Most analysis paints this EW deal as a desperate push by TiVo. The company, which pioneered digital video recorders a decade ago, has lost considerable ground to DVRs offered by cable companies. TiVo “has only 1.7 million subscribers out of an estimated 26 million DVRs in the US at the end of the first quarter,” reports the The Wall Street Journal.

To remain relevant, TiVo has signed scores of deals with media companies and taste makers. They've dabbled in downloads, YouTube videos, even product deals with Amazon that let users buy items advertised on shows. The hope: Enough bells and whistles will solidify TiVo as a premium brand – something people will seek out instead of settling on package deals from cable providers.

For example, TiVo announced a similar partnership in May with the Chicago Tribune. Users can queue up shows handpicked by the newspaper’s TV critic, Maureen Ryan, and watch her video reviews. In exchange for Ms. Ryan’s trained eye, the paper got a cut of the TiVo subscription fees for every viewer who signed up for the Tribune service. TiVo was mum on the financial details of the EW deal, but it's probably the same basic arrangement.

While TiVo certainly has a long row to hoe, the announcement also comes at a time when critics have less sway over popular viewing habits. The roll of media critics have come under fire, both from and because of the Internet. The web's low barrier to entry means anyone can praise or pan whatever they like. And, especially with movies, critics' scores and box-office returns don't always line up.

Entertainment Weekly is doing just fine as a magazine – it's already one of the most popular movie/TV outlets on the newsstand. But critics in general have been hurting.

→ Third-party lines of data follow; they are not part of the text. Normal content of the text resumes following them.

C2 -0.03621 -0.00063 0.00936
C3 -0.00132 0.00553 0.00439
C4 -0.00027 -0.00353 -0.00543
C5 -0.00019 0.00046 0.00120
C6 -0.00113 -0.00069 0.00097
C7 -0.00531 0.00139 0.00714
C8 0.00655 -0.00333 -0.00978
C9 -0.00087 -0.00045 0.00032
C10 0.00191 0.00136 -0.00010
C11 0.00078 -0.00067 -0.00054
C12 0.00086 0.00179 -0.00064
Na1 0.00052 -0.00041 0.00024
Na2 0.00044 0.00035 -0.00100
Na3 -0.00010 -0.00036 0.00085
Na4 -0.00057 -0.00181 0.00095
Na5 0.00031 -0.00015 -0.00154
Na6 0.00060 -0.00031 -0.00050
Na7 -0.00034 0.00005 -0.00108
Na8 -0.00069 0.00074 -0.00072
Na9 0.00019 -0.00021 0.00008
Cu1 0.01144 0.00814 -0.00814
Cu2 0.00053 -0.00065 -0.00115
Cu3 -0.00103 -0.00222 -0.00435
Cu4 -0.00011 0.00009 -0.00042
Cu5 0.00013 0.00197 0.00000
Cu6 -0.00034 -0.00103 0.00085
Cu7 0.00033 -0.00069 0.00047
Cu8 0.00452 0.00163 0.00226
Cu9 -0.00357 0.00140 0.00240
Cu10 -0.00003 0.00024 0.00095
Cu11 -0.01294 0.02602 -0.00968
Cu12 -0.00019 0.00000 -0.00031
Ga1 -0.00046 0.00489 0.00124
Ga2 0.00329 -0.00143 -0.00158
Ga3 0.01966 -0.07796 0.01763
Ga4 -0.00146 0.00342 0.00037
Ga5 0.00023 0.00543 0.00519
Ga6 0.00047 0.00200 0.00031
Ga7 -0.00082 0.00038 0.00112
Ga8 -0.00010 0.00320 0.00040
Ga9 -0.00076 -0.00139 -0.00119
In1 -0.00524 -0.00125 0.00030
In2 -0.00101 0.00044 0.00143
In3 -0.00248 0.00037 -0.00021
In4 -0.00691 0.00686 0.01220
In5 0.00018 -0.00028 -0.00074
In6 -0.00149 0.00210 -0.00092
In7 0.00455 0.01355 -0.00195
In8 -0.00741 0.00448 -0.01719
In9 -0.00026 0.00035 0.00095

Ga3 moved by 0.00302 -0.01469 -0.00001
Li1 0.00061 -0.00071 -0.00049
Li2 0.00126 0.00027 0.00169
Li3 -0.00075 -0.00003 0.00116
Li4 0.00129 -0.00056 -0.00066
Li5 -0.00068 -0.00050 -0.00066
Li6 0.00029 0.00066 -0.00064
Li7 -0.00148 0.00196 0.00139
Li8 0.00016 -0.00048 0.00077
Li9 -0.00036 0.00004 0.00127
C1 0.03599 -0.00024 -0.00985
C2 -0.03622 -0.00072 0.00954
C3 -0.00119 0.00531 0.00463
C4 -0.00029 -0.00344 -0.00528
C5 -0.00016 0.00039 0.00141
C6 -0.00105 -0.00066 0.00119
C7 -0.00526 0.00147 0.00729
C8 0.00650 -0.00321 -0.00976
C9 -0.00094 -0.00024 0.00033
C10 0.00176 0.00117 0.00020
C11 0.00086 -0.00074 -0.00063
C12 0.00093 0.00162 -0.00055
Na1 0.00006 0.00003 0.00074
Na2 0.00020 0.00007 -0.00160
Na3 0.00013 -0.00028 0.00066
Na4 -0.00081 -0.00158 0.00085
Na5 0.00055 -0.00038 -0.00138
Na6 0.00062 0.00063 -0.00007
Na7 -0.00018 0.00017 -0.00119
Na8 -0.00063 0.00066 -0.00075
Na9 0.00021 -0.00038 0.00060
Cu1 -0.01179 -0.00995 0.00532
Cu2 0.00059 -0.00144 0.00163
Cu3 -0.00130 0.00295 0.00436
Cu4 -0.00021 0.00119 -0.00028
Cu5 0.00016 -0.00053 -0.00188
Cu6 0.00018 -0.00104 0.00105
Cu7 0.00011 -0.00050 -0.00072
Cu8 -0.00478 -0.00043 -0.00155
Cu9 0.00378 -0.00074 -0.00386
Cu10 0.00118 -0.00122 -0.00009
Cu11 0.01466 -0.02745 0.01248
Cu12 -0.00003 -0.00051 0.00063
Ga1 -0.00165 -0.00455 0.00003
Ga2 0.00255 -0.00014 -0.00222
Ga3 -0.02432 0.07572 -0.01909
Ga4 -0.00243 -0.00136 0.00186
Ga5 0.00374 -0.00538 -0.00689
Ga6 0.00021 -0.00296 -0.00071
Ga7 0.00037 0.00090 0.00219
Ga8 0.00084 0.00189 -0.00031
Ga9 0.00025 0.00053 0.00078
In1 0.00668 0.00287 -0.00050
In2 0.00018 0.00084 0.00107
In3 -0.00270 -0.00143 0.00031
In4 0.00771 -0.00668 -0.01507
In5 0.00090 -0.00089 -0.00029
In6 0.00039 -0.00389 -0.00062
In7 -0.00222 -0.01083 0.00527
In8 0.00545 -0.00623 0.01652
In9 0.00005 0.00097 0.00019

Ga3 moved by -0.00187 -0.00097 0.01485
Li1 0.00061 -0.00071 -0.00065
Li2 0.00096 0.00048 0.00196
Li3 -0.00057 0.00011 0.00129
Li4 0.00129 -0.00052 -0.00080
Li5 -0.00068 -0.00050 -0.00081
Li6 0.00028 0.00060 -0.00081
Li7 -0.00138 0.00202 0.00135
Li8 0.00017 -0.00052 0.00064
Li9 -0.00047 -0.00005 0.00123
C1 0.03582 -0.00005 -0.00950
C2 -0.03634 -0.00067 0.00949
C3 -0.00119 0.00531 0.00476
C4 -0.00027 -0.00346 -0.00514
C5 -0.00011 0.00019 0.00159
C6 -0.00115 -0.00052 0.00135
C7 -0.00538 0.00143 0.00741
C8 0.00653 -0.00322 -0.00955
C9 -0.00081 -0.00036 0.00048
C10 0.00166 0.00131 0.00025
C11 0.00086 -0.00072 -0.00047
C12 0.00089 0.00171 -0.00038
Na1 0.00090 0.00008 0.00094
Na2 0.00038 -0.00006 -0.00192
Na3 -0.00002 -0.00039 0.00064
Na4 -0.00065 -0.00168 0.00083
Na5 0.00018 0.00008 -0.00171
Na6 0.00059 0.00003 -0.00002
Na7 -0.00026 0.00013 -0.00111
Na8 -0.00065 0.00072 -0.00095
Na9 -0.00033 -0.00050 0.00113
Cu1 -0.00940 -0.01273 0.00364
Cu2 0.00072 -0.00223 0.00099
Cu3 0.00227 -0.00591 0.03972
Cu4 -0.00018 0.00037 0.00004
Cu5 0.00018 0.00029 -0.00102
Cu6 0.00043 -0.00052 0.00062
Cu7 0.00018 -0.00051 0.00186
Cu8 0.00665 0.00467 0.00391
Cu9 -0.00979 0.00290 0.00494
Cu10 0.00011 -0.00090 0.00100
Cu11 0.00690 -0.01043 0.00330
Cu12 -0.00035 -0.00028 0.00157
Ga1 -0.00055 0.00073 0.00063
Ga2 0.00292 -0.00146 -0.00259
Ga3 0.00061 0.01960 -0.10592
Ga4 -0.00127 -0.00023 0.00139
Ga5 0.00163 0.00785 0.00299
Ga6 -0.00044 -0.00069 0.00015
Ga7 -0.00040 0.00086 0.00169
Ga8 0.00028 0.00267 0.00032
Ga9 0.00097 -0.00024 0.00114
In1 -0.00026 0.00119 -0.00259
In2 -0.00018 0.00004 0.00166
In3 -0.00235 -0.00028 0.00063
In4 -0.00963 0.01368 0.01333
In5 0.00099 -0.00022 -0.00021
In6 -0.00030 -0.00111 -0.00173
In7 -0.00114 -0.00403 0.00035
In8 0.01108 -0.01403 0.02550
In9 -0.00052 0.00062 0.00102

Ga3 moved by 0.00187 0.00097 -0.01485
Li1 0.00071 -0.00075 -0.00028
Li2 0.00139 0.00012 0.00151
Li3 -0.00089 0.00006 0.00125
Li4 0.00134 -0.00058 -0.00043
Li5 -0.00074 -0.00051 -0.00043
Li6 0.00023 0.00068 -0.00046
Li7 -0.00146 0.00201 0.00160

Thirty-three big time movie reviewers have been "laid off, bought out, retired or reassigned – since January 2006," according to The Salt Lake Tribune. (After receiving his pink slip, former Village Voice critic Nathan Lee snapped in an email that, “And so I am, as they say, ‘looking for work,’ though presumably not as a staff film critic as such jobs no longer appear to exist.”)

If TiVo users latch onto the EW service, it could stand as an example of how new media could help sustain critics. Partnerships like this could reinforce the notion that expertise can guide people through the swamp of season premieres – or just prove that people aren't really listening anyway.